WORK ITEM — A line below contains "compound; symmetry; case; method; result", and a later one contains "Cu2CdSnSeS3; Cm, No.". Repeat both, with every line between them, exactly.

SUPPLIED DATA —
[Start of Attachment]

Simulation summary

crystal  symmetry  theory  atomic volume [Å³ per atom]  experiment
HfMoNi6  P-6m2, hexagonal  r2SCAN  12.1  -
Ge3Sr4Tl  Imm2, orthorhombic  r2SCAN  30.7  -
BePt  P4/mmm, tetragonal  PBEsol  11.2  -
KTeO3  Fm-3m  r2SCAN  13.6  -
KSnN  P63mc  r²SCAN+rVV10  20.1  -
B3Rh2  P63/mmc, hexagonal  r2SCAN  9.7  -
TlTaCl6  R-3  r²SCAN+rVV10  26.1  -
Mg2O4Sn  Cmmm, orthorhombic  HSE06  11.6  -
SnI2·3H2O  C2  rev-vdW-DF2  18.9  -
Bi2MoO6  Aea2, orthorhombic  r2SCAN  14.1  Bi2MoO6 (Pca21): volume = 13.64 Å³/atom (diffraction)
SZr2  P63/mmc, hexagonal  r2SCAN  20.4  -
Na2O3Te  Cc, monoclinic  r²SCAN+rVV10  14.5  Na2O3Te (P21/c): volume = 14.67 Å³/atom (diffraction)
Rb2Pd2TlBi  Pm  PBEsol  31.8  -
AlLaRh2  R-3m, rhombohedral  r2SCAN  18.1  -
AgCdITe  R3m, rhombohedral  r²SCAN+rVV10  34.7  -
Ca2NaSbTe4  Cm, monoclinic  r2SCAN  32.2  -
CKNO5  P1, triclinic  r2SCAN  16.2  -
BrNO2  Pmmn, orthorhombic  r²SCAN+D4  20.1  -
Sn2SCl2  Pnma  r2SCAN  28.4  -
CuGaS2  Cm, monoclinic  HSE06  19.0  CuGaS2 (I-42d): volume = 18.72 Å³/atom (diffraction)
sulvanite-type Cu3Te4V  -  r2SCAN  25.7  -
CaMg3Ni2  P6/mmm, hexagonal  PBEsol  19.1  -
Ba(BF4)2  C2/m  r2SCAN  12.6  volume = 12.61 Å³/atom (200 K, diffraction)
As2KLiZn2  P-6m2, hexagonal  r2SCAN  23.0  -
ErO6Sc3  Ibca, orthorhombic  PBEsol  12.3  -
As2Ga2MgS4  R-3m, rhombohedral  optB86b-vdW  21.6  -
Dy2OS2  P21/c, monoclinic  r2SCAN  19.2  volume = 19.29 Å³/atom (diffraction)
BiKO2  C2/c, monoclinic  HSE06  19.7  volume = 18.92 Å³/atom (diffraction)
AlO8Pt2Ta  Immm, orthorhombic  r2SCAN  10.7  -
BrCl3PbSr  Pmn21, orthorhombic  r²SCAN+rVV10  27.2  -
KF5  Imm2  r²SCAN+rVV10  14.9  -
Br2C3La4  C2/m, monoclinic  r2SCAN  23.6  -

[End of Attachment]
[Start of Attachment]

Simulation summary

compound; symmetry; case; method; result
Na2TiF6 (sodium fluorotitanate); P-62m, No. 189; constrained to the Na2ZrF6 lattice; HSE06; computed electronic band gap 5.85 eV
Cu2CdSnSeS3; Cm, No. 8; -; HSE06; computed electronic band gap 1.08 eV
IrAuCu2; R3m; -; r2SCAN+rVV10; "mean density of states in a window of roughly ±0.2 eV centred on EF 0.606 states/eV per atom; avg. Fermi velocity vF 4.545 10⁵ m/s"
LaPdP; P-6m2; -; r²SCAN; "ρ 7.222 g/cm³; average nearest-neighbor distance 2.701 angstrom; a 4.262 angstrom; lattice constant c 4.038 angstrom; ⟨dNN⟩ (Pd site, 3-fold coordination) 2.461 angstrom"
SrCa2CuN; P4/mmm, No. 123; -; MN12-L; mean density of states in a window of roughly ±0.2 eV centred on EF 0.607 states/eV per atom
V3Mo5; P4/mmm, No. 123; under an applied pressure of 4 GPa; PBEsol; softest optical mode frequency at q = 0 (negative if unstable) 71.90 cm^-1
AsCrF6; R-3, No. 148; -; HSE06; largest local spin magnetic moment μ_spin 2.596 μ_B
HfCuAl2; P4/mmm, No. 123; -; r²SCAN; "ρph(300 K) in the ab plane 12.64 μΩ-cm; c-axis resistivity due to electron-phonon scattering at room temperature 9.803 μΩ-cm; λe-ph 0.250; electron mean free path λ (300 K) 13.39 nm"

[End of Attachment]
[Start of Attachment]

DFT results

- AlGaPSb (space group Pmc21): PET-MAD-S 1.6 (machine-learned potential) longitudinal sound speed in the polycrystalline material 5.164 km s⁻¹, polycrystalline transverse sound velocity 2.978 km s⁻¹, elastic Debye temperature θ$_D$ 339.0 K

[End of Attachment]

TASK OUTPUT —
compound; symmetry; case; method; result
Na2TiF6 (sodium fluorotitanate); P-62m, No. 189; constrained to the Na2ZrF6 lattice; HSE06; computed electronic band gap 5.85 eV
Cu2CdSnSeS3; Cm, No. 8; -; HSE06; computed electronic band gap 1.08 eV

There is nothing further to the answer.